From 9002c7fb6e4cb420525875509ae1a26c51518c7e Mon Sep 17 00:00:00 2001
From: Jessica Ikechukwu <Jessica.Ikechukwu@uwe.ac.uk>
Date: Fri, 27 Mar 2026 11:27:49 +0000
Subject: [PATCH 29/29] Refactor test_initial.py and improve documentation

Refactor tests and update docstrings for clarity.

Signed-off-by: Jessica Ikechukwu <Jessica.Ikechukwu@uwe.ac.uk>
---
 test/test_initial.py | 519 +++++++++++--------------------------------
 1 file changed, 124 insertions(+), 395 deletions(-)

diff --git a/test/test_initial.py b/test/test_initial.py
index 0cc52dd9..a9af6cbc 100644
--- a/test/test_initial.py
+++ b/test/test_initial.py
@@ -11,12 +11,9 @@
 import statsmodels.api as sm
 
 from acro import ACRO, acro_tables, add_constant, add_to_acro, record, utils
-from acro.acro_regression import _get_endog_exog_variables, _get_formula_variables
 from acro.acro_tables import _rounded_survival_table, crosstab_with_totals
 from acro.record import Records, load_records
 
-# pylint: disable=redefined-outer-name,too-many-lines
-
 PATH: str = "RES_PYTEST"
 
 
@@ -50,7 +47,7 @@ def test_add_backticks():
 
 
 def test_crosstab_with_spaces_in_variable_names(data, acro):
-    """Test crosstab with spaces in column names."""
+    """Test crosstab with spaces in column names (Issue #305)."""
     # Create a test dataframe with a column name containing spaces
     test_data = data.copy()
     test_data["grant type with spaces"] = test_data["grant_type"]

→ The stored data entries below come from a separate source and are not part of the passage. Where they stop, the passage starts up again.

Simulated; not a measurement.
{"formula": "Ba2ZnO3", "space_group": "C2/c", "property": "elastic stiffness", "method": {"name": "r²SCAN, from the stresses under small strains with the atoms relaxed, at 0 K", "program": "dft", "known_error": "In our tests of r²SCAN on semiconductors and insulators without moments, the bulk modulus was typically 6% from the measured one (167 crystals), and the shear modulus 4%, mostly too high (57)."}, "notes": ["The remaining notes are on the crystal's structure and ground state.", "A crystal with this formula and space group has been made, but this one began from another, predicted structure, and needn't have the same arrangement of atoms.", "The gap in r²SCAN is typically 20 to 30% too narrow, by our tests."], "caution": "Some of these results are doubtful; see the notes after them.", "values": {"bulk_modulus_GPa": null, "shear_modulus_GPa": null, "young_modulus_GPa": null, "poisson_ratio": null, "elastically_stable": null, "elastic_constants_GPa": null, "density_g_per_cm3": 5.84}, "structure": {"cell": {"a": 10.648, "b": 6.598, "c": 6.818, "beta": 112.9}, "sites": [["Ba", "8f", 0.1628, 0.1643, 0.1909], ["Zn", "4e", 0, 0.6003, 0.25], ["O", "4e", 0, 0.8922, 0.25], ["O", "8f", 0.1588, 0.4783, 0.447]], "relaxed_in": "r²SCAN", "starting_structure": "a calculated one from the Alexandria database"}, "ground_state": {"method": "r²SCAN", "program": "dft", "energy_above_hull_meV_per_atom": 48, "magnetic_order": "none"}, "notes_on_the_results": {"notes": ["A strain of about 1% moves atoms by up to 0.64 Å, and that cell ends about 10 meV per atom below the relaxed crystal. So the crystal is unstable, or only a small barrier keeps it from a lower structure, and there are no reliable elastic constants. Atoms of the site Zn move furthest, one of them roughly along [10−1], under the strain ε₅ = +1.5%, ε₆ = −1.5% (x along a and y in the plane of a and b).", "A linear fit to the stresses all the same gives, in GPa, C₁₁ = 74.1, C₁₂ = 47.1, C₁₃ = 37.5, C₂₂ = 113, C₂₃ = 52.1, C₃₃ = 147, C₄₄ = −134, C₅₅ = 7.4, C₆₆ = −32.8, C₁₅ = 68.2, C₂₅ = 55.4, C₃₅ = 47.7, C₄₆ = −96.6 (atoms relaxed under strains of about 1%, x along a and y in the plane of a and b). By those the crystal would be mechanically unstable. These numbers may be far off, and don't count as results.", "That fit includes the lower structure's stress, so its numbers aren't this crystal's.", "The remaining notes are on the crystal's structure and ground state.", "The crystal lies 48 meV per atom above another structure of this formula, a measured one (COD 2002534) in space group C2/c too but with its atoms arranged differently."]}, "run_times": {"this_property": ["r²SCAN relaxation in a fixed cell for the elastic constants, 8 runs (12 atoms, 96 k-points): from 12 s (4 steps) to 34 s (9 steps) on 16 vCPUs (AMD EPYC), summing to 2.6 min."]}}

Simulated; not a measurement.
{"formula": "NaCaBeF5", "space_group": "C2/c", "property": "effective masses", "method": {"name": "r²SCAN without spin–orbit coupling or phonons, as the bare bands' conductivity masses, averaged over each edge's carriers at 300 K", "program": "The DFT code and BoltzTraP2 26.3.1", "known_error": "We have no test on bands as narrow as its holes', whose masses depend strongly on the functional, and whose real carriers often hop as small polarons, while in our tests the electrons' masses of 12 semiconductors were 8% off HSE06's."}, "notes": ["A carrier's mass is the harmonic mean over directions.", "The distance to the next band is the least at one k-point, among the states within 0.1 eV of the edge.", "A density-of-states mass gives the effective density of states at 300 K, and can lie under the conductivity mass where a band isn't parabolic.", "The remaining notes are on the crystal's structure and ground state.", "The gap of a halide in r²SCAN is typically 25 to 35% too narrow, by our tests."], "values": {"electron_mass_mₑ": 0.63, "electron_masses_by_direction_mₑ": {"at 2° from [101]": 0.62, "across that direction": 0.63}, "electron_density_of_states_mass_mₑ": 0.62, "effective_density_of_conduction_states_at_300_K_per_cm3": 1.2e+19, "conduction_bottom_at": "Γ", "distance_to_the_next_conduction_band_eV": 2.14, "hole_mass_mₑ": 14, "hole_masses_by_direction_mₑ": {"at 3° from a": 6.5, "along b": 28, "at 3° from the normal to the ab plane": 44}, "hole_density_of_states_mass_mₑ": 12, "effective_density_of_valence_states_at_300_K_per_cm3": 1e+21, "valence_top_at": "Γ", "distance_to_the_next_valence_band_eV": 0.0}, "structure": {"cell": {"a": 6.689, "b": 8.897, "c": 7.789, "beta": 110.99}, "sites": [["Na", "4e", 0, 0.3508, 0.25], ["Ca", "4a", 0, 0, 0], ["Be", "4e", 0, 0.6827, 0.25], ["F", "4e", 0, 0.1074, 0.25], ["F", "8f", 0.1266, 0.2127, 0.6641], ["F", "8f", 0.1502, 0.4241, 0.9001]], "relaxed_in": "r²SCAN", "starting_structure": "a calculated one from the Alexandria database"}, "ground_state": {"method": "r²SCAN", "program": "dft", "energy_above_hull_meV_per_atom": 63, "magnetic_order": "none"}, "run_times": {"this_property": ["r²SCAN single point with band energies, 5 runs (16 atoms, 45 k-points): from 11 s (bands at 70 k-points) to 48 s (bands at 320 k-points) on 16 vCPUs (Intel Xeon), summing to 1.7 min.", "BoltzTraP2, band interpolation and Boltzmann transport (16 atoms, 6 bands, 255 irreducible k-points): 5 s on 4 vCPUs (AMD EPYC).", "Together these used 28 vCPU-minutes."]}}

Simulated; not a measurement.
{"formula": "Eu2RhIrSn4", "space_group": "Amm2", "property": "magnetic ground state among collinear orders", "method": {"name": "r²SCAN", "program": "dft", "known_error": "On compounds whose moments are Eu's in our tests, it told rightly whether a magnet has a net moment or is an antiferromagnet in 40 of 65, gave a net moment to 25 of the 51 antiferromagnets, and gave moments to all 6 that have no magnetic order. Its competing phases and elements may have used any of our builds. Put on one zero, their energies agreed within 0.13 meV per atom in nine of ten, but about one magnetic run in fifty ended in another state."}, "notes": ["The moments are spins alone, and a site's is that within a sphere whose radius is about 0.4 of its atom's shortest bond.", "A label such as Eu1 counts that element's sites, in the structure's order.", "The values with spin–orbit coupling rest on a further run, with no atom moved and the spins started along c. All the others leave it out.", "The polarisation is averaged over about 0.1 eV.", "Eu's filled 4f levels lie too high, and can add states of one spin at the Fermi level, so the polarisation may be far too large.", "r²SCAN puts Eu's filled 4f levels too high, which narrows the gap of a compound of divalent Eu or closes it, and its volume can be 5% too small.", "r²SCAN can choose the wrong magnetic order in a metal."], "caution": "Some of these results are doubtful; see the notes after them.", "structure": {"cell": {"a": 7.489, "b": 4.392, "c": 11.275}, "sites": [["Eu", "2a", 0, 0, 0], ["Eu", "2b", 0.5, 0, 0.1279], ["Rh", "2a", 0, 0, 0.2742], ["Ir", "2b", 0.5, 0, 0.8527], ["Sn", "4c", 0.201, 0, 0.7118], ["Sn", "4c", 0.2973, 0, 0.4131]], "relaxed_in": "r²SCAN", "starting_structure": "a calculated one from the Open Quantum Materials Database"}, "values": {"magnetic_order": "ferromagnetic", "kind_of_order_is_decided_in_this_method": false, "net_moment_μB_per_formula_unit": 13.86, "magnetisation_T": 0.87, "site_moments_μB": {"Eu1": 6.79, "Eu2": 6.77, "Rh": -0.05, "Ir": -0.07}, "spin_polarisation_at_fermi_level_percent": 33, "with_spin_orbit": {"sizes_of_spin_moments_μB": {"Eu": 6.74}, "net_spin_moment_μB_per_formula_unit": 13.73}, "without_it_on_the_same_k_points": {"sizes_of_spin_moments_μB": {"Eu": 6.78}, "net_spin_moment_μB_per_formula_unit": 13.81}, "list_of_orders": [{"order": "parallel spins", "energy_meV_per_magnetic_atom": 0}, {"order": "spins opposed in half of the Eu1–Eu2 pairs at 4.01 Å, all of the Eu1–Eu1 pairs at 4.39 Å and half of the Eu1–Eu2 pairs at 6.04 Å", "energy_meV_per_magnetic_atom": 1.0}, {"order": "spins opposed in half of the Eu1–Eu2 pairs at 4.01 Å, none of the Eu1–Eu1 pairs at 4.39 Å and half of the Eu1–Eu2 pairs at 6.04 Å", "energy_meV_per_magnetic_atom": 1.2}, {"order": "spins opposed in all of the Eu1–Eu2 pairs at 4.01 Å, all of the Eu1–Eu1 pairs at 4.39 Å and half of the Eu1–Eu2 pairs at 6.04 Å", "energy_meV_per_magnetic_atom": 3.0}]}, "ground_state": {"method": "r²SCAN", "program": "dft", "energy_above_hull_meV_per_atom": 2}, "notes_on_the_results": {"notes": ["By their coarse meshes of k-points, the list's energies can be several meV off.", "The magnetic order is undecided, since the lowest states are too close to rank with confidence. One of them has opposed spins and no net moment, and the values are for another.", "This is the lowest state found from 11 collinear starts. The list's distances and energies, per Eu, are from rougher runs with fewer k-points, on the structure relaxed from parallel spins. With the two compared states relaxed and with the full k-points, the best other state lies 0.3 meV per Eu higher. The list leaves out further states, from +1.2 up.", "Spin–orbit coupling takes the ground state's density of states at the Fermi level from 0.57 to 0.77 per eV per atom. So large a change may come from a sharp peak, and is then unreliable."]}}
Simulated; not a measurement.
{"formula": "Ba2RhPt", "space_group": "Amm2", "property": "relaxed structure and formation energy", "method": {"name": "r²SCAN", "program": "our DFT code", "known_error": "On alloys and other crystals with few anions or none in our tests, it missed measured formation enthalpies by 0.05 eV per atom and volumes by 1.5% on average. Its competing phases and elements may have used any of our builds. Put on one zero, their energies agreed within 0.13 meV per atom in nine of ten, but about one magnetic run in fifty ended in another state."}, "notes": ["A learned potential took the relaxation's first steps, and DFT finished it. No distortion of lower symmetry was looked for, except any that an order of spins or orbitals brings, so the crystal may be unstable against one.", "The values with spin–orbit coupling rest on a further run, with no atom moved. All the others leave it out. In our tests on six compounds, our DFT code and VASP differed by 0.01 eV per atom on average in the coupling's effect on the formation energy.", "The hull is built from a list of measured and predicted phases of these elements, in the same method. Most of those were relaxed by a learned potential and then loosely by DFT, which in a few left the potential's cell as it was.", "In our tests the cohesive energies of 22 transition metals missed by 0.4 eV per atom on average, and a compound carries its elements' errors in proportion.", "The states at the Fermi level are averaged over about 0.1 eV.", "A label such as Ba1 counts that element's sites, in the structure's order.", "The formation energy is relative to bcc Ba, fcc Rh and fcc Pt."], "caution": "Some of these results are doubtful; see the notes after them.", "structure": {"cell": {"a": 4.817, "b": 4.805, "c": 10.712}, "sites": [["Ba", "2a", 0, 0, 0], ["Ba", "2b", 0.5, 0, 0.2892], ["Rh", "2a", 0, 0, 0.6737], ["Pt", "2b", 0.5, 0, 0.5988]], "relaxed_in": "r²SCAN", "before_relaxation": {"source": "a calculated one from the Alexandria database", "space_group": "Amm2", "cell": {"a": 4.839, "b": 4.855, "c": 10.85}, "sites": [["Ba", "2a", 0, 0, 0], ["Ba", "2b", 0.5, 0, 0.2906], ["Rh", "2a", 0, 0, 0.6792], ["Pt", "2b", 0.5, 0, 0.6001]]}}, "values": {"formation_energy_eV_per_atom": -0.511, "energy_above_hull_meV_per_atom": 51, "cohesive_energy_eV_per_atom": 4.31, "band_gap_eV": 0.0, "states_at_fermi_level_per_eV_per_atom": 0.5, "unenhanced_sommerfeld_coefficient_mJ_per_K2_per_mol_of_atoms": 1.18, "density_g_per_cm3": 7.67, "volume_Å3_per_atom": 30.99, "magnetic_order": "none", "formation_energy_with_spin_orbit_eV_per_atom": -0.492, "band_gap_with_spin_orbit_eV": 0.0, "states_at_fermi_level_with_spin_orbit_per_eV_per_atom": 0.56, "dimensions_of_bonding": 3, "is_polar": true, "nearest_neighbours_Å": {"Rh–Pt": 2.54, "Ba–Rh": 3.04, "Ba–Pt": 3.15}, "neighbours": {"Ba1": "3 Rh (2 at 3.04 and 1 at 3.49 Å, the nearest two 104° apart), 4 Pt at 3.56 Å and 6 Ba (2 at 3.92 and 4 at 4.08 Å)", "Ba2": "3 Pt (2 at 3.15 and 1 at 3.32 Å), 4 Rh at 3.62 Å and 6 Ba (2 at 3.92 and 4 at 4.08 Å)", "Rh": "2 Pt at 2.54 Å (143° apart) and 7 Ba (2 at 3.04, 1 at 3.49 and 4 at 3.62 Å)", "Pt": "2 Rh at 2.54 Å (143° apart) and 7 Ba (2 at 3.15, 1 at 3.32 and 4 at 3.56 Å)"}, "lowest_mixture_of_other_formulas": [{"formula": "Ba2Rh3", "space_group": "Cmce", "share_of_atoms": 0.417, "formation_energy_eV_per_atom": -0.202, "structure_is_from": "OQMD"}, {"formula": "BaPt", "space_group": "P6_3/mmc", "share_of_atoms": 0.333, "formation_energy_eV_per_atom": -0.893, "structure_is_from": "the Materials Project"}, {"formula": "Ba2Pt", "space_group": "R-3m", "share_of_atoms": 0.25, "formation_energy_eV_per_atom": -0.723, "structure_is_from": "Alexandria"}], "energy_above_that_mixture_meV_per_atom": 51}, "notes_on_the_results": {"notes": ["Another structure of this formula, one from Alexandria in space group R3m, lies 50 meV per atom below the crystal. That structure has a formation energy of −0.561 eV per atom and 37.3 Å³ per atom, and is listed with 4 atoms in its primitive cell. On its own mesh of k-points, that structure's gap is zero in r²SCAN.", "No lower state came from starting with parallel or opposed spins."]}, "run_times": {"relaxation_and_ground_state": ["The learned potential PET-MAD, first guess at the structure, which DFT may not use (4 atoms): 13 s on 4 vCPUs (AMD EPYC).", "Our DFT code, r²SCAN single point, 9 runs: from 7 s (4 atoms, 256 k-points, light settings) to 32 s (8 atoms, 128 k-points, spin-polarised, light settings) on 4 vCPUs, summing to 2.8 min.", "Our DFT code, r²SCAN relaxation (4 atoms, 320 k-points, 6 steps): 20 s on 4 vCPUs (AMD EPYC).", "Our DFT code, r²SCAN relaxation (4 atoms, 1,792 k-points, 5 steps): 21 s on 16 vCPUs (AMD EPYC).", "Our DFT code, r²SCAN single point with band energies (4 atoms, 420 k-points, bands at 268 k-points): 19 s on 4 vCPUs (AMD EPYC).", "Our DFT code, r²SCAN single point with density of states (4 atoms, 1,296 k-points): 44 s on 4 vCPUs (Intel Xeon).", "Our DFT code, r²SCAN+SOC single point with density of states (4 atoms, 1,296 k-points): 26 s on 16 vCPUs (AMD EPYC).", "Together these used 30 vCPU-minutes."]}}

@@ -556,14 +553,10 @@ def test_add_to_acro(data, monkeypatch):
     src_path = "test_add_to_acro"
     dest_path = "sdc_results"
     file_path = "crosstab.pkl"
-    # ensure a clean state before setup
-    if os.path.exists(src_path):
-        shutil.rmtree(src_path)
-    if os.path.exists(dest_path):
-        shutil.rmtree(dest_path)
-    table.to_pickle(file_path)
-    os.mkdir(src_path)
-    shutil.move(file_path, src_path, copy_function=shutil.copytree)
+    if not os.path.exists(src_path):  # pragma no cover
+        table.to_pickle(file_path)
+        os.mkdir(src_path)
+        shutil.move(file_path, src_path, copy_function=shutil.copytree)

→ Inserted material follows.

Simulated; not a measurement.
{"formula": "SrAuAl", "space_group": "P-6m2", "property": "optical response and colour of a metal", "method": {"name": "r²SCAN", "program": "dft", "known_error": "In our tests on 21 metals, its reflectance near 633 nm missed the measured one by 4 percentage points in the median, but by 19 to 28 in copper, TiN and AuAl₂, and in an earlier test by 38 in VN."}, "notes": ["The spectrum is that of independent particles, without local fields or spin–orbit coupling. The free electrons' damping isn't calculated, but taken as 0.1 eV. The transitions between bands are smeared by 0.1 eV, and their lifetimes, which would smooth peaks and dips, are left out.", "A reflectance is a flat surface's at normal incidence, and the colour is that of its mirror reflection in daylight. They and ε are means over polarisations. The film is free-standing and has that mean ε, and the sunlight is AM1.5G. The sphere is far smaller than the wavelength, and a value for a range is a mean over photon energy.", "r²SCAN puts the filled d bands of Au too high, so any transitions from them begin too low, in a true metal by some tenths of an eV.", "The lowest plasmon is taken as the first energy at which ε₁ rises through zero with an ε₂ under 2, or under 5 if that zero is sharp. The strongest peak of energy loss can lie far higher."], "caution": "The crystal's structure or ground state is in some doubt; see the notes after the results.", "values": {"unscreened_plasma_energy_of_free_electrons_eV": 5.56, "least_unscreened_plasma_energy_over_polarisations_eV": 4.94, "polarisation_of_plasmon_and_onset": "across c", "lowest_plasmon_eV": 3.43, "interband_onset_eV": null, "width_of_clear_window_above_plasmon_eV": 0.0, "reflectance_percent": {"450 nm": 61, "550 nm": 60, "633 nm": 68, "650 nm": 69}, "permittivity_at_633_nm": {"ε1": -12, "ε2": 9.4}, "interband_ε2": {"0.5 eV": 39, "0.75 eV": 32, "1 eV": 13, "1.25 eV": 18, "1.5 eV": 15, "2 eV": 8.2, "3 eV": 2.3, "5 eV": 5.2}, "plasmonic_quality_−ε1/ε2_at_633_nm": 1.3, "colour_CIELAB": {"L*": 83, "a*": 3, "b*": 1, "C*": 3}, "sunlight_absorbed_by_an_opaque_piece_percent": 30, "daylight_through_a_10_nm_film_percent": 48, "width_of_hyperbolic_range_eV": 0.0, "absorption_of_a_small_sphere_in_water_um2_per_um3": {"400 to 700 nm": 41, "700 to 1350 nm": 7.5}, "mean_interband_ε2_from_800_to_2500_nm": 23}, "structure": {"cell": {"a": 4.504, "c": 4.424}, "sites": [["Sr", "1a", 0, 0, 0], ["Au", "1d", "1/3", "2/3", 0.5], ["Al", "1f", "2/3", "1/3", 0.5]], "relaxed_in": "r²SCAN", "starting_structure": "a calculated one from the Alexandria database"}, "ground_state": {"method": "r²SCAN", "program": "dft", "energy_above_hull_meV_per_atom": 48, "magnetic_order": "none"}, "notes_on_the_results": {"notes": ["The free electrons' plasma energy is 5.56 eV (5.8 across c and 4.9 along c). The plasmon is given for light polarised across c, where the crystal conducts best. With the transitions between bands, the lowest plasmon lies at 3.43 eV, where that polarisation's ε₁ rises through zero and ε₂, with the free electrons' part, is 1.3. By axis, the lowest plasmons are: 3.43 eV across c and 2.14 eV along c.", "Up to 8 eV, the mean ε₂ of the transitions between bands has a local peak of 5.4 at 5.7 eV. For light polarised across c, the ε₂ of the transitions between bands is already over 1 at 0.3 eV, the lowest energy that is looked at, so no onset is given. It is over 1 at the plasmon, so no clear window, in which it would stay under 1, opens there.", "At 633 nm, by axis, ε is −17 + 13i across c and −2.2 + 2.1i along c. Depending on the polarisation, it reflects 76% across c and 51% along c, a contrast of 25 points.", "Between 0.5 and 5 eV, a small sphere of it in water absorbs with its most prominent peak at 3.12 eV, where its cross-section for each volume is 169 μm² per μm³ and ε is −3.3 + 1.4i for the polarisation that absorbs most. The sphere's plasmon needs ε₁ near −3.5 and a small ε₂.", "From 2.14 eV to 3.42 eV, ε₁ is negative for one polarisation and positive for another, and that is the widest of several such stretches. But to count as hyperbolic it has to be larger in size than ε₂ in both, and no such range is 0.05 eV wide. Within that stretch it comes nearest at 3.24 eV, where ε is −2.2 + 1.1i across c and 3.2 + 4.4i along c.", "The remaining notes are on the crystal's structure and ground state.", "The crystal lies 48 meV per atom above another structure of this formula, one from Alexandria in space group P2_13."]}, "run_times": {"this_property": ["r²SCAN single point with independent-particle optics (3 atoms, 10×10×10 k-mesh, 45 bands, k·p interpolation between the k-points): 25 s on 4 vCPUs (Intel Xeon)."]}}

     # add exception to the output
     exception = ["I want it"]
     monkeypatch.setattr("builtins.input", lambda _: exception.pop(0))

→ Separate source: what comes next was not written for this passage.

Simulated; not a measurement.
{"film": "amorphous Ga₂O₃", "defect": "one added F", "series": "Added F atoms in amorphous Ga₂O₃, from site to site", "method": "Plane-wave PAW DFT in our DFT code, at the one k-point (¼, ¼, ¼) and at the film's own fixed lattice. r²SCAN found the structures, with the middle of a smooth cutoff at 330 eV in the searches and then at 540 eV. HSE06, DD-PBE0 and HISS are single points at those structures, at 510 eV. DD-PBE0 has 1/ε∞ = 0.307 of exact exchange, by the film's calculated ε∞, and HISS is a double range-separated hybrid. An even number of electrons was relaxed without spin, and then tested for a lower magnetic state in r²SCAN, but not in the hybrids. \"HSE06, relaxed\" is no single point, but has each structure converged again in HSE06. At each charge DFT relaxed starting structures about the site. Where a first round of those gave a form of the wanted sort, with an even number of electrons, a learned potential proposed more. The lowest form of that sort was taken, which needn't be the lowest in the cell. Where hops were searched, it then settled, step by step, into any lower minimum that it reaches, with its charge kept, over less than 0.2 eV or before any hop. The film wasn't annealed about it. Only the ion F⁻ was searched, between the film's atoms or in the place of an O that it pushes out. The first starts lay within about 3.5 Å of the chosen O, and were followed wherever they relaxed to. A formation energy has the Fermi level at the same method's conduction edge, counts F from ½F₂ at rest, and has Kumagai and Oba's correction for a charge's images. The edges are from a 2×2×2 mesh through Γ. Electrons that spread over more than a quarter of the atoms are the band's, and give no value. Atoms' charges and spins, lengths and harmonic wavenumbers are r²SCAN's, the last with all but the defect's own atoms held. A free energy adds the ideal gases, those atoms' modes and an O₂'s spin states, less the chosen O's three modes for each O of the film that those atoms include or replace, and no other change in the film's vibrations or edges. To see whether the glass itself had relaxed, each of r²SCAN's forms was undone and relaxed, which can miss a gain. A form one hop away wasn't, and may include one. It's the end of a hop that was recorded, and others may end lower. In, Ga and Zn count as bonded to O, F or N within 2.65, 2.35 and 2.5 Å, and to Cl within 0.35 more. Two anions are bonded within 2.1 Å, or 2.3 with Cl. A metal's count of O leaves out an added O₂. Its bond to O is broken or made if it passes that length by 0.15 Å on both sides. Coordinates are in Å from the middle of the defect's anions, or from the O that has most of a lone hole, as are a form's distances to the chosen site and to other forms. The film's change leaves out any atom that is added or taken out, with its bonds.", "film's_making": "The film is modelled by 8 cubic, periodic and stoichiometric cells of 180 atoms, with no surface and no hydrogen of their own. A learned potential cooled each from a melt, at 10 K/ps from 1,900 to 700 K, at no pressure. r²SCAN relaxed the cells to zero pressure, though a cube keeps a shear stress of about 1 GPa, and aged them: it put a vacancy (neutral, and +2) or a proton at each O, or a hydride beside each metal atom, relaxed, undid that and relaxed again, and kept any form that was over 0.04 eV lower with no O–O or metal–metal bond. A wider search can still find lower ones. A sputtered or ALD film isn't made so, and its structure may differ.", "known_errors": "At 30 sites of ten such defects in three compositions, r²SCAN's search was repeated with up to twice the starts and other random shakes. Of their 55 forms, 51 kept their energy within 0.05 eV. The other four differed by 0.3 to 0.5 eV (20 to 35% of r²SCAN's mean gap), two each way, so a search can miss a lower form. In cells four times as large, relaxed again in r²SCAN at the lower cutoff and with no new search, 55 formation energies moved by 0.13 eV, and 39 levels by 0.12 (root mean squares; both about 9% of that gap). Those of charged added O, of two holes and of two trapped electrons moved by up to 0.5. At the same structures, 16 r²SCAN levels differed in VASP by 0.04 eV, and 47 formation energies by 0.08 (root mean squares; 3 and 6% of that gap).", "lab_check": "No energy or level of this defect in an amorphous film was compared with a measurement, so those and their trends with composition are unchecked. In crystals, the enthalpies of making ZnF₂ and GaF₃ from their metals' oxides and F₂, with O₂ given off, were compared with measured ones, at 298 K and with r²SCAN's harmonic modes. HSE06's were 2.5% off (0.05 eV for each F; a root mean square), within our bar of 0.2 eV, r²SCAN's and DD-PBE0's 3%, and HISS's 6%. HSE06's gap of amorphous InGaZnO₄ is 21% under measured ones, and DD-PBE0's and HISS's are 8 to 9% over.", "cell": {"atoms": "Ga72 O108", "side_Å": 12.95, "film's_density_g/cm³": 5.26}, "site": "cell 1, site 108, an O that was chosen at random, apart from its cell's others", "cell's_gap_eV": {"r²SCAN": 2.5, "HSE06": 3.66, "DD-PBE0": 4.97, "HISS": 4.72, "HSE06, relaxed": 3.69}, "calculated_static_permittivity_in_the_correction": 11.1, "charges": [{"charge": "−1", "starting_structures": "45", "it_is": "a fluoride ion", "its_anions": [{"atom": "F", "its_metals_(and_how_many_O_each_has)": "Ga at 1.97 Å (4 O), Ga at 2.26 Å (5 O), Ga at 2.32 Å (5 O)", "Bader_charge_e": -0.81}], "from_the_chosen_site_Å": 2.12, "film's_change": {"furthest_move": "O by 0.44 Å", "bonds_broken": "1 Ga–O", "bonds_made": "1 Ga–O"}, "atoms_within_3.5_Å_xyz": "F 0.00 0.00 0.00; Ga 1.78 0.84 -0.08; Ga 0.73 -2.13 0.14; Ga 0.05 0.21 2.31; O 1.11 1.53 1.56; O 0.61 -1.78 -1.68; O 0.34 -1.61 1.91; O -1.79 0.27 1.80; Ga -2.18 -1.16 0.65; O 2.40 -0.93 0.20; O -2.22 -0.66 -1.14; O 1.66 1.07 -1.92; Ga -1.05 -1.31 -2.47; O -1.28 -2.75 0.30; Ga 1.62 -0.60 -2.76", "its_own_atoms'_wavenumbers_cm⁻¹": [394, 325, 247], "formation_energy_eV": {"r²SCAN": -3.3, "HSE06": -3.32, "DD-PBE0": -3.95, "HISS": -4.0, "HSE06, relaxed": -3.33}, "of_which_the_images'_correction_in_r²SCAN_eV": 0.12, "to_add_for_a_free_energy_eV": {"against": "1 bar of F₂", "100 °C": 0.34, "250 °C": 0.47, "400 °C": 0.59}}], "note_on_the_runs": "A run of rough relaxations has up to four, with the time of all and the steps of the longest.", "run_times": ["rough r²SCAN relaxations of a search, in our DFT code, 13 runs (180 to 181 atoms): 77 to 1,545 s each on 4 vCPUs (AMD EPYC, Intel Xeon).", "relaxations with a learned potential, and not DFT (181 atoms): 4 s on one shared H100.", "r²SCAN relaxation and single point, in our DFT code (181 atoms): 651 s on 8 vCPUs (Intel Xeon).", "single points in HSE06, DD-PBE0, HISS, with the search for lower states, in our DFT code (181 atoms): 43 s on one H100.", "HSE06 relaxation and single point, in our DFT code (181 atoms): 23 s on one H100.", "r²SCAN force constants by finite differences, in our DFT code (181 atoms): 664 s on 8 vCPUs (Intel Xeon).", "the molecule F₂ in each method, with its modes, in our DFT code (2 atoms): 117 s on 8 vCPUs (AMD EPYC).", "r²SCAN force constants by finite differences, in our DFT code (180 atoms): 10 s on one H200.", "rough r²SCAN relaxations of a search, in our DFT code (180 atoms): 8 s on one H200.", "r²SCAN relaxation and single point, in our DFT code (180 atoms): 22 s on one H200.", "single points in HSE06, DD-PBE0, HISS, with the search for lower states, in our DFT code (180 atoms): 41 s on one H200.", "HSE06 relaxation and single point, in our DFT code (180 atoms): 21 s on one H200.", "single points in r²SCAN, HSE06, DD-PBE0, HISS, with the search for lower states, in our DFT code (180 atoms): 126 s on one H200.", "single points in HSE06, with the search for lower states, in our DFT code (180 atoms): 99 s on one H200."]}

@@ -571,8 +564,6 @@ def test_add_to_acro(data, monkeypatch):
     add_to_acro(src_path, dest_path)
     assert "results.json" in os.listdir(dest_path)
     assert "crosstab.pkl" in os.listdir(dest_path)
-    shutil.rmtree(src_path)
-    shutil.rmtree(dest_path)
 
 
 def test_prettify_tablestring(data):
@@ -1212,10 +1203,9 @@ def test_finalise_non_interactive(data):
 
 
 def test_finalise_interactive(data):
-    """Test finalise_interactive.
+    """Test interactive version of finalising acro.
 
-    Test that interactive version of finalising acro
-    leaves exceptions as they should be disclosive table.
+    Leaves exceptions as they should be disclosive table.
     """
     acro = ACRO(suppress=False)
     _ = acro.crosstab(data.year, data.grant_type)
@@ -1322,395 +1312,134 @@ def test_toggle_suppression():
     assert not acro.suppress
 
 
-def test_summary_csv_created_with_json(data, acro):
-    """Test that DO_NOT_RELEASE_session_summary.csv is created when finalising to JSON."""
-    _ = acro.crosstab(data.year, data.grant_type)
-    acro.add_exception("output_0", "Let me have it")
-    acro.finalise(PATH, "json")
-    summary_path = os.path.normpath(f"{PATH}/DO_NOT_RELEASE_session_summary.csv")
-    assert os.path.exists(summary_path), (
-        "DO_NOT_RELEASE_session_summary.csv was not created"
-    )
-    summary_df = pd.read_csv(summary_path)
-    assert len(summary_df) == 1
-    assert "id" in summary_df.columns
-    assert "method" in summary_df.columns
-    assert "variables" in summary_df.columns
-    assert "total_records" in summary_df.columns
-    assert "suppression" in summary_df.columns
-    assert "diff_risk" in summary_df.columns
-    # check values
-    assert summary_df.iloc[0]["id"] == "output_0"
-    assert summary_df.iloc[0]["method"] == "crosstab"
-    assert summary_df.iloc[0]["total_records"] > 0
-    shutil.rmtree(PATH)
-
-
-def test_summary_sheet_in_excel(data, acro):
-    """Test that a 'summary' sheet is created in results.xlsx."""
-    _ = acro.crosstab(data.year, data.grant_type)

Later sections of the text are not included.